Multi–Disciplinary Optimizations of Small-Scale Gravitational Vortex Hydropower (SGVHP) System through Computational Hydrodynamic and Hydro–Structural Analyses

Abstract

Hydropower is a superior energy extraction approach, which has been made to work based on renewable energy sources. In the generation of hydropower, Gravitational Vortex Hydropower (GVHP) plays a predominant contributor role because of its free turbulence-relayed energy utilization concept and flexible as well as compact size. Owing to the huge contribution of GVHP in the hydropower sector, multi-objective-based investigations have emerged. However, there is still insufficient literature available for the technology to precede optimum turbine blade design.
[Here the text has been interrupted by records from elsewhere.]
Computed values

formula & space group & functional & result \\
\hline
tetragonal Al$_{2}$CuIr$_{2}$CrZr$_{2}$ & P$\bar{4}$m2, #115 & r2SCAN & permittivity at 633 nm (ε1) 11; permittivity at 633 nm (ε2) 19 \\
triclinic Yb(IO$_{3}$)$_{3}$·2H$_{2}$O & P$\bar{1}$, #2 & r2SCAN+rVV10 & net moment 0.05 μB/atom \\
rhombohedral SnY$_{8}$Sb$_{3}$Te$_{4}$ & R$\bar{3}$m, #166 & r2SCAN+rVV10 & states at Fermi level with spin-orbit coupling 0.35 per eV per atom \\
HfZrAu2Ga2 & P-6m2 & r2SCAN & interband ε2 (0.5 eV) 0.39; interband ε2 (0.75 eV) 12; interband ε2 (1 eV) 29; interband ε2 (1.25 eV) 21; interband ε2 (1.5 eV) 20; interband ε2 (2 eV) 26 \\
orthorhombic Bi$_{2}$SnMg$_{6}$ & Immm, #71 & r2SCAN+rVV10 & mean interband ε2 from 800 to 2500 nm 5.9 \\
orthorhombic K$_{2}$O$_{2}$ & Cmce, #64 & r2SCAN & field gradient Vzz (K) 3.41 ×10²¹ V/m²; field gradient's asymmetry (K) 0.57; quadrupole coupling size (K) 4.97 MHz; highest NQR line (K) 2.61 MHz; field gradient Vzz (O) 29.9 ×10²¹ V/m²; field gradient's asymmetry (O) 0.06 \\
cubic Pt$_{2}$Tm & Fd$\bar{3}$m, #227 & r2SCAN & reflectance (450 nm) 67 %; reflectance (550 nm) 61 %; reflectance (633 nm) 47 %; reflectance (650 nm) 46 % \\
tetragonal TaTiLaGe$_{2}$ & I$\bar{4}$m2, #119 & r2SCAN & interband ε2 (0.5 eV) 28; interband ε2 (0.75 eV) 20; interband ε2 (1 eV) 17; interband ε2 (1.25 eV) 17; interband ε2 (1.5 eV) 21; interband ε2 (2 eV) 18 \\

Two important categories are involved in these multidisciplinary investigations, in which the first phase, a numerical investigation has been done using ANSYS to identify the location of maximum tangential velocity in a conical basin with different notch angles, conical angles, basin shapes, anddiameters. In this second phase, the focal aim is to carry out the numerical investigation on Gravitation Vortex Turbine Blades (GVTB) for the different geometry in order to get the optimum power output with a high structural lifetime through HSI (Hydro–Structural Interaction) computation. The entire conceptual designs of this SGVHP and its hydro-rotors are modeled with the help of CATIA. ANSYS Fluent is a CFD (Computational Fluid Dynamics) numerical tool, which is primarily used in this paper for all the hydrodynamic analyses. Finally, the standard analytical approaches are used for the comparative determinations of thrust production by hydro-rotors, power extraction by hydro-rotors, and propulsive efficiency for the selection process of best hydro-rotors. HSI analyses are additionally carried out and thereby the suitable lightweight material is picked.